When I began my Arrowsmith project, I viewed this old translation as something almost sacred that needed to be preserved. Self-anointed though I was and am, I saw my mission as one of making minimal changes to bring the writing into the modern age. This, I thought, was really all I was qualified to do anyway, and then only barely so.
One of the first major mistakes I encountered was where Doc Vickerson is telling Martin his war stories, and mentions being the first doctor to do an appendectomy in "this neck of the woods." The translator had missed the idiom and rendered this as "mouth of the forest."
I've written about this below, but I wondered, should I correct this? Though it's technically wrong, it's not particularly important to the story... In the end, I did correct.
Along the way, I found many more imperfections in the translation, some of them much larger, much more important, some of them humorous.
I have continued to correct them all. My reasoning is that this is Mr. Lewis' book, and any translation of it ought to say what he meant it to say. I know Mr. Ugai did his best in that direction, and now I have an opportunity to help him out. I'm over half finished with Chapter 8 at present, and have currently 104 footnotes denoting changes I've made to the translation (beyond just modernizing characters and words, which is happening everywhere). Of course, my confidence is also growing as I go. But then, I hope not more than it should.
Just this morning I was working in Section III of Chapter 8. A few paragraphs in we find this: "For once, Martin was impenitent." There were, in my view, two problems with this passage: 1) For once became just once, and impenitent became impatient.
The latter is probably just sloppy reading by the translator, and isn't all that far wrong due to some meaning overlap between the words. But of course I changed it.

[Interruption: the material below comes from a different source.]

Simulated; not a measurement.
{"formula": "CaZn2Sb2", "space_group": "P-3m1", "property": "quasiparticle band gap", "method": {"name": "G₀W₀ from HSE06, without phonons or spin–orbit coupling", "program": "dft", "known_error": "In our tests on six crystals whose gaps in r²SCAN are too narrow to start from, G₀W₀ from HSE06 without spin–orbit coupling was 0.1 to 0.5 eV wider than the measured gap."}, "notes": ["Spin–orbit coupling on Sb can narrow the gap by tenths of an eV or more where its p or d states form a band edge, above all a degenerate one.", "The DFT code gives the quasiparticle levels, and our own scripts extrapolate them in plane waves and k-points and interpolate them onto a denser mesh of k-points."], "values": {"band_gap_eV": 0.68, "gap_type": "direct", "valence_top_at": "Γ", "conduction_bottom_at": "Γ", "least_direct_gap_eV": 0.68, "numerical_error_eV": 0.05, "quasiparticle_weight_at_valence_top": 0.79, "quasiparticle_weight_at_conduction_bottom": 0.79, "gap_between_the_same_states_in_HSE06_eV": 0.51, "gap_between_the_same_states_with_bare_exchange_eV": 4.9, "band_gap_with_spin_orbit_eV": null}, "measured": ["Measured: band gap 0.26 eV (polycrystal, thermal gap from the Seebeck maximum)."], "structure": {"cell": {"a": 4.42, "c": 7.413}, "sites": [["Ca", "1a", 0, 0, 0], ["Zn", "2d", "1/3", "2/3", 0.3684], ["Sb", "2d", "1/3", "2/3", 0.7422]], "relaxed_in": "r²SCAN+rVV10", "starting_structure": "a measured one from the Crystallography Open Database"}, "ground_state": {"method": "r²SCAN+rVV10", "program": "dft", "energy_above_hull_meV_per_atom": 0, "band_gap_eV": 0.15, "band_gap_with_spin_orbit_eV": 0.0, "magnetic_order": "none"}, "notes_on_the_results": {"notes": ["On 144 k-points, with the screening and the empty bands cut off at 100 eV, G₀W₀'s gap is an unconverged 0.74 eV. Extrapolating the mesh, from 64 and 144 points, changes that by −0.01 eV. Extrapolating the basis, by runs with harder PAW files and cutoffs of up to 260 eV on a coarser mesh, and by a remainder that is fitted to higher cutoffs in small cells, changes it by −0.06 eV. The numerical error is about ±0.05 eV, mostly from the basis.", "The gap with spin–orbit coupling isn't given as a value. The coupling leaves r²SCAN with little or no gap. Adding its shifts all the same would leave 0.47 eV, which may be far out."]}, "run_times": {"this_property": ["G₀W₀@HSE06 quasiparticle energies with their ground state, 2 runs (5 atoms, 317 bands, 100 eV screening cutoff): 13 s (2×2×2 k-mesh) and 53 s (4×4×4 k-mesh) on 4 vCPUs (AMD EPYC).", "G₀W₀@HSE06 quasiparticle energies with their ground state, 4 runs (5 atoms): from 12 s (2×2×2 k-mesh, 352 bands, 105 eV screening cutoff) to 33 s (144 k-points, 317 bands, 100 eV screening cutoff) on 16 vCPUs (AMD EPYC), summing to 82 s.", "r²SCAN+rVV10 single point with band energies, 2 runs (5 atoms, 240 k-points): 6 s (bands at 1 k-point) and 8 s (bands at 27 k-points) on 4 vCPUs (AMD EPYC).", "r²SCAN single point, 2 runs (5 atoms): 6 s (75 k-points) and 7 s (375 k-points) on 4 vCPUs (AMD EPYC).", "r²SCAN single point with band energies, 3 runs (5 atoms, 240 k-points): from 7 s (bands at 3 k-points) to 18 s (bands at 139 k-points) on 4 vCPUs, summing to 33 s.", "r²SCAN+SOC single point with band energies (5 atoms, 144 k-points, with a search for the band edges over many further k-points): 7 s on 16 vCPUs (AMD EPYC).", "r²SCAN single point with band energies (5 atoms, 240 k-points, bands at 1 k-point): 6 s on 4 vCPUs (AMD EPYC).", "Together these used 33 vCPU-minutes."]}}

The former, though, is even more subtle. To me, for once means the same as at last. It implies that the action is overdue, or at least that one might have expected it sooner. Just once, on the other hand, is a little random. In either case, we don't know for sure what will happen in the future, but for once implies, at least to me, that I shouldn't be surprised to see something similar the next time, where just once gives one the sense that it's not all that likely to happen again.
Perhaps this difference is too subtle to worry about. Indeed. there are many such that I haven't changed, feeling they were well within the translator's discretion. Perhaps I'd have left this one alone too, had it been the only issue in the sentence. But, since I was in there anyway, I fixed it as well.
By the way, sometimes I've found myself missing Japanese idioms, and have been on the verge of fixing something that turned out to be OK given the idiomatic meaning. Since I've caught myself doing this, I'm guessing I've corrected out a reasonable translation in a few cases. Like Mr. Ugai, I am also not perfect. But, at least if I did change an idiom that might have sufficed, to the best of my ability I've replaced it with straightforward language that is still a correct translation.